Journal of Fair Trade Volume 5, Issue 2 is the second special issue produced in association with the Fair Trade International Symposium. In the first article, “Faith communities and Fair Trade towns in the UK: Raising awareness of sustainable development”, Mark Dawson explores how the Luton Fair Trade Town (FTT) campaign raises awareness on the interconnected issues of sustainable communities, social justice, inequality and marginalisation, and also concerns for the environment. Allison Loconto explores how voluntary sustainability standards, including the  Fairtrade standards, generate impact in “State of the Art: The impact of sustainability standards”…

In “The Sustainable Cocoa Debate: key controversies” Mantiaba Coulibaly-Ballet and Allison Locontoexplore ongoing tensions surrounding three key areas of sustainability practices: fair remuneration of producers, child labour and deforestation based on interviews in Côte d’Ivoire, Ghana, and European countries.  Zoia Pavlovskaia and Ali Kara’s paper on “Small business perceptions of barriers for adopting Fair Trade business model in the USA: Let’s give them the magic wand!” explores the motivations, characteristics, and perspectives of owners and managers of small and medium-sized enterprises (SMEs) in Media, Pennsylvania, the first Fair Trade Town in the USA.

And finally Elisabeth Schneider from Fairtrade International explores “The Fairtrade Academic Collaboration Model: Putting in place the building blocks of collaboration between Fairtrade and academics”.

The latest issue of ReOrient Volume 9, Issue 1 is a special issue on The Qur’an and the Humanities.  The issue intends to showcase the significance of a purposefully multidisciplinary examination of the Qur’an and its myriad dimensions as a way to firmly situate Qur’anic studies as an integral part of the Humanities, beyond specific silos of technical specialisations. Tehseen Thaver introduces the issue in “Toward a Post-Orientalist Conception of Qur’anic Studies”.

Walid Saleh connects questions of chronology in the Qur’an with larger problems to do with processes of identity formation in early Islam in “Early Medinan Suras: The Birth of Politics in the Qur’an”.  Ash Geissinger seeks to reformulate our understanding of gender in the Qur’an in “Notes on the Siege’s Aftermath and Gendered Rhetoric in the Qur’an: Towards a Reconsideration of Q. 33:34”.

In “Finding the Qur’an in Imitation: Critical Mimesis from Musaylima to Finnegans Wake” William Sherman turns his attention to instances of attempts on the part of a range of actors, Muslim and non-Muslim, to produce Qur’anic imitations.

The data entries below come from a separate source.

Surrogate-model predictions (not simulated directly):

* La6MnZn5Co (space group P-3m1): ML-r2SCAN meta-GGA reflectivity (650 nm) 58 %
* β-ZrMo2O8: ML-r2SCAN shifted to the HSE06 gap direct optical absorption onset E_onset at 10 μm⁻¹ 4.8 eV
* Y2Zn6Cd6Hg3Se19 (space group P-1), (10-2) surface, from the bulk band edges: ML-HSE06 hybrid DFT EA 4.5 eV
* Pd3Al (space group Pm-3m): ML-r2SCAN meta-GGA total magnetic moment per atom 0.00 μB/atom
* K2RhO3 (space group Immm, no. 71): ML-r2SCAN meta-GGA ε_1 at 633 nm 3
* AgErO2 (space group P63/mmc): ML-r2SCAN with spin–orbit coupling SOC-induced valence-band spin splitting 0.0 meV
* Mg3GeWO8 (space group I4122), (110) surface: ML-r2SCAN meta-GGA predicted surface band gap 3.5 eV
* CuNi2WO6 (space group P1): ML-r2SCAN+U and HSE06 thin-film piezo coefficient e31f (max.) 1.5 C m⁻²
* CrFe2GeN (space group I4/mcm): ML-r2SCAN meta-GGA elastic constant C66 71 GPa
* Ni3CoSe6 (space group R3, no. 146): ML-r2SCAN meta-GGA current spin polarization 67 %
* Sc2Hf6Ti (space group C2/m): ML-r2SCAN meta-GGA ε_2^inter(0.5 eV) 70
* Pt(001)–Ti-terminated Ti2SnC(0001) interface: ML-r2SCAN+rVV10 (remark: this method failed a lab check) contact angle θ 0 degrees
* Fe5H12CdCl3N (space group Cc, no. 9): ML-r2SCAN+rVV10 energy distance from the lowest conduction band to the next 0.0 eV
* LaYFe2 (space group Amm2, no. 38): ML-r2SCAN meta-GGA T_vis of a 10 nm film 23 %
* Rb3Sr4Hg3H3F27 (space group P-1, no. 2): ML-r2SCAN with spin–orbit coupling conduction-band spin splitting 0 meV
* ScCoAl2 (space group Pnma, no. 62): ML-r2SCAN meta-GGA hyperbolic spectral bandwidth Δ(ħω) 0.00 eV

# Properties predicted by machine learning for materials that may not exist

orthorhombic Sn2BaS4 in Pnma
functional: ML-r²SCAN+rVV10
electron band mass: 0.80 mₑ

Drawing on tools of literary theory Emmanuelle Stefanidis examines the stakes involved in offering competing chronologies of the Qur’an by Western scholars in ”In Search of Chronology: Narratives of Qur’anic Evolution in Western Academia”.

Tehseen Thaver asks, and addresses, the question of how we might theorise the relationship between Qur’an exegesis, ritual practice, and the formation of religious identities and communities in “Retrieving the Senses in Qur’anic Exegetical Texts: Shaykh Abu al-Futuh Razi’s Persian Qur’an Commentary”. In “Qur’anic Orality and Textual Epistemologies of the Humanities” Lauren Osborne makes a case for rethinking the exclusive privileging of textual interpretation as the touchstone of scholarship on the Qur’an.

And finally in “Ignoring the Bible in Qur’anic Studies Scholarship of the Late Twentieth Century” Devin J. Stewart uncovers the multiple political, institutional, and disciplinary factors that might explain this odd absence, through a focused intellectual history and analysis.